→ **EXERCISE AIM**:
According to the article on the Levy Report, how did Danny Danon describe the publication of the report, as quoted by Ma'ariv?

→ **EXERCISE PASSAGE**:
==*==

Inside Out: Why Netanyahu won’t endorse the Levy Report
By JONATHAN ROSEN
07/11/2012 23:09
Legalizing the outposts would put an end to that façade and would be a slap in the face of the international community.
Rehalim outpost Photo: rechelim.org
The settlers and their supporters erupted in jubilation Monday after a committee
headed by retired Supreme Court Justice Edmond Levy presented its report on the
issue of settlements and outposts in the West Bank.
Likud MK Danny Danon
was quoted on Tuesday by Ma’ariv as describing the publication of the report a
“day of celebration for settlement.”
The pro-settler crowd appeared to be
especially pleased by two particular elements in the report. The first is the
general assertion that the territories that Israel conquered from Jordan in 1967
are not legally under “occupation.” As a consequence, the committee stipulated
that the Fourth Geneva Convention banning the settlement of citizens from the
occupying country in the occupied territories does not apply to the Israeli
settlement enterprise in the West Bank.
The second issue that seemed to
warm the hearts of the settler supporters was the committee’s refusal to allow
the government to disavow its responsibility for the settlement outposts. The
Levy Committee found that the government had lent its ongoing tacit support to
the establishment of the outposts, and could not hide behind the absence of
formal authorization.

==*==

→ **DATA EXTRACT**:
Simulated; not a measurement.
{"formula": "TaW3", "space_group": "Cm", "property": "orbital make-up of the electronic states", "method": {"name": "r²SCAN, with Löwdin's projections of the states", "program": "our DFT code", "known_error": "In our tests on 61 crystals, our DFT code and VASP agreed within 0.05 eV on a centre and 1 point on a share nine times in ten, but another choice of orbitals often changes a share by 10 to 60% of itself, and typically moves a centre by 0.1 eV, or by 0.3 for an early metal's d and 0.7 for a metal's p."}, "notes": ["Our DFT code projects the states on free atoms' orbitals, made orthogonal by Löwdin's method, and our own script averages over energy, so counts and shares are approximate.", "A shell's centre is the mean energy of the middle 80% of its filled states, over all its element's atoms, and its marks are the means around their 10% and 90% points. Its count includes its share of the bonds, so a formally empty shell has one too.", "Energies are from the Fermi level, and states are counted down to −17 eV. A shell may have gaps between its marks, so its centre is a mean and needn't be a level. Weight in a distant band can pull a mark far out, and the centre too.", "Densities of states are of both spins, and are converged to about 5%, except beside narrow peaks and in dips. Those at the Fermi level are averaged over about 0.1 eV, so beside a steep edge they take in its tail.", "The rest of the states lies in shells that aren't named, such as most elements' outer s, or in no orbital, as between the atoms. Most metals' empty p shells aren't projected on, so their neighbours' counts and shares take in part of that weight.", "These states are calculated without spin–orbit coupling, which would split Ta 5d and W 5d."], "caution": "The crystal's structure or ground state is in some doubt; see the notes after the results.", "structure": {"cell": {"a": 9.051, "b": 9.035, "c": 6.387, "beta": 90.05}, "sites": [["Ta", "2a", 0, 0, 0], ["Ta", "2a", 0.0003, 0, 0.4971], ["Ta", "2a", 0.2534, 0, 0.7499], ["Ta", "2a", 0.5036, 0, 0.4967], ["W", "2a", 0.253, 0, 0.2473], ["W", "2a", 0.5033, 0, 0.9995], ["W", "2a", 0.7503, 0, 0.247], ["W", "2a", 0.7504, 0, 0.7495], ["W", "4b", 0.0017, 0.2513, 0.247], ["W", "4b", 0.0018, 0.2511, 0.7494], ["W", "4b", 0.2519, 0.2509, 0.4973], ["W", "4b", 0.2518, 0.251, 0.9996]], "relaxed_in": "r²SCAN", "starting_structure": "a calculated one from the Alexandria database"}, "values": {"filled_shells": {"Ta 5d": {"electrons_per_atom": 4.0, "centre_eV": -2.43, "lower_mark_eV": -4.8, "upper_mark_eV": -0.7}, "W 5d": {"electrons_per_atom": 4.9, "centre_eV": -2.65, "lower_mark_eV": -4.8, "upper_mark_eV": -0.9}}, "states_at_the_fermi_level_per_eV_per_atom": 0.33, "mean_states_per_eV_per_atom_in_ranges_from_the_fermi_level": {"−1.5 to 0 eV": 0.93, "−0.3 to 0 eV": 0.38, "0 to 0.3 eV": 0.31, "0 to 1.5 eV": 0.44}, "shares_at_the_fermi_level_percent": {"W 5d": 57, "Ta 5d": 20, "the rest": 23}, "states_at_the_fermi_level_per_eV_per_atom_of_its_element": {"Ta 5d": 0.26, "W 5d": 0.25}}, "ground_state": {"method": "r²SCAN", "program": "our DFT code", "energy_above_hull_meV_per_atom": 14, "magnetic_order": "none"}, "notes_on_the_results": {"notes": ["Within 1.5 eV of the Fermi level the density of states, per eV and atom and averaged over about 0.1 eV, is highest (1.53) at −1.45 eV. Within 1.5 eV of the Fermi level it is lowest (0.31) at +0.10 eV.", "The remaining notes are on the crystal's structure and ground state.", "Another structure of this formula, one from OQMD in space group Immm, lies 9 meV per atom below the crystal."]}, "run_times": {"this_property": ["Our DFT code, r²SCAN single point with density of states (16 atoms, 6×6×6 k-mesh, 11×11×11 k-mesh for the density of states): 2.9 min on 16 vCPUs (AMD EPYC)."]}}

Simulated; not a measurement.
{"formula": "Cu3SbSe3", "space_group": "Pnma", "property": "each d shell's own U and V, and the gap and moments with them", "method": {"name": "linear response for U and V in r²SCAN, starting from the crystal as relaxed in r²SCAN", "program": "dft", "settings": {"element": "Cu"}, "run_in": "r²SCAN+U+V", "as_run": ["Linear response in the DFT code, in r²SCAN, gives this crystal no U. Cu has a full d shell, with every orbital at least 97% filled, and a full shell barely responds to a shift of its levels, so that a U from it would mean nothing."], "in_general": "U, the repulsion within a d shell, and V, that with the ligands' p shells, come from their occupations' response to shifted levels, self-consistently in r²SCAN, on the ground state's structure and magnetic order. A U belongs to its functional and orbitals, here the 2+ ions'. Gaps missed measured ones by 0.4 eV on average in chlorides, bromides and chalcogenides, and 1 in oxides. MnF₂'s is over 3 eV too narrow. The DFT code calculates the states, their responses and each U and V. Our own scripts take means, gaps and orbitals' shares from its outputs, and the middle of any V that it gives only as a range."}, "values": {"mean_U_by_linear_response_in_r²SCAN_in_eV": null, "mean_V_to_the_ligands_by_linear_response_in_r²SCAN_in_eV": null, "band_gap_by_r²SCAN+U+V_in_eV": null, "band_gap_by_r²SCAN+U_with_its_own_U_and_no_V_in_eV": null, "largest_moment_of_an_atom_by_r²SCAN+U+V_in_μB": null}, "structure": {"cell": {"a": 8.017, "b": 10.604, "c": 6.829}, "sites": [["Cu", "4c", 0.209, 0.25, 0.0532], ["Cu", "8d", 0.1034, 0.0508, 0.2269], ["Sb", "4c", 0.2472, 0.25, 0.6165], ["Se", "4c", 0.0089, 0.25, 0.3555], ["Se", "8d", 0.1576, 0.0598, 0.8449]], "relaxed_in": "r²SCAN", "starting_structure": "a measured one from the Crystallography Open Database"}, "notes_on_the_results": {"notes": ["Linear response in the DFT code, in r²SCAN, gives this crystal no U. Cu has a full d shell, with every orbital at least 97% filled, and a full shell barely responds to a shift of its levels, so that a U from it would mean nothing."]}, "run_times": {"this_calculation": ["r²SCAN+U+V ground state (28 atoms, 2×2×2 k-mesh): 36 s on 60 vCPUs (AMD EPYC)."]}}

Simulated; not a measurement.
{"formula": "NiGe4", "space_group": "P4/mmm", "property": "plasma frequency and Fermi velocity", "method": {"name": "r²SCAN+rVV10", "program": "The DFT code and BoltzTraP2 26.3.1", "known_error": "In our tests on 28 metals, its plasma frequencies missed the measured ones by 13% in the median and were mostly too high, most of all in the magnets Fe and FeSn, at 1.7 and 2.6 times the measured."}, "notes": ["BoltzTraP2 interpolated the bands from 224 irreducible k-points. The sums over the Fermi surface are at 300 K, without spin–orbit coupling. The plasma frequency is Drude's, unscreened. All electrons are taken to have one mean free path λ, which isn't calculated. Correlations that make electrons heavier are left out."], "caution": "The crystal's structure or ground state is in some doubt; see the notes after the results.", "structure": {"cell": {"a": 3.936, "c": 5.459}, "sites": [["Ni", "1a", 0, 0, 0], ["Ge", "4i", 0, 0.5, 0.2665]], "relaxed_in": "r²SCAN+rVV10", "starting_structure": "a guess, made by putting other elements into a structure that a learned potential had relaxed, and scaling its cell"}, "values": {"plasma_frequency_eV": 7.38, "rms_fermi_velocity_1e5_m_per_s": 9.93, "resistivity_times_mean_free_path_1e-16_ohm_m2": 9.33, "lowest_plasma_frequency_eV": 6.9, "highest_plasma_frequency_eV": 7.6, "resistivity_times_mean_free_path_along_best_axis_1e-16_ohm_m2": 8.91, "resistivity_times_mean_free_path_along_worst_axis_1e-16_ohm_m2": 10.3}, "ground_state": {"method": "r²SCAN+rVV10", "program": "dft", "energy_above_hull_meV_per_atom": 186, "magnetic_order": "none"}, "notes_on_the_results": {"notes": ["The plasma frequency is 7.60 eV in the ab plane and 6.90 along c, with a root mean square of 7.38. On their own k-mesh, these sums have 0.36 states per eV and atom at the Fermi level.", "The resistivity times λ is 8.91 × 10⁻¹⁶ Ω m² in the ab plane and 10.3 along c, with a harmonic mean of 9.33.", "The remaining notes are on the crystal's structure and ground state.", "The crystal's relaxation moved far from the starting structure.", "The crystal's relaxation began in space group P4/nbm with 10 atoms in the primitive cell, and ended within 0.03 Å of the higher symmetry of space group P4/mmm."]}, "run_times": {"this_property": ["r²SCAN+rVV10 single point with band energies, 3 runs (5 atoms, 490 k-points): from 13 s (bands at 100 k-points) to 23 s (bands at 320 k-points) on 4 vCPUs (AMD EPYC), summing to 49 s.", "BoltzTraP2, band interpolation and Boltzmann transport, 2 runs (5 atoms, 5 bands): 12 s (224 irreducible k-points) and 15 s (100 irreducible k-points) on 4 vCPUs (AMD EPYC).", "Together these used 5.1 vCPU-minutes."]}}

==*==

→ **ANSWER FOR THE TASK**:
As a "day of celebration for settlement."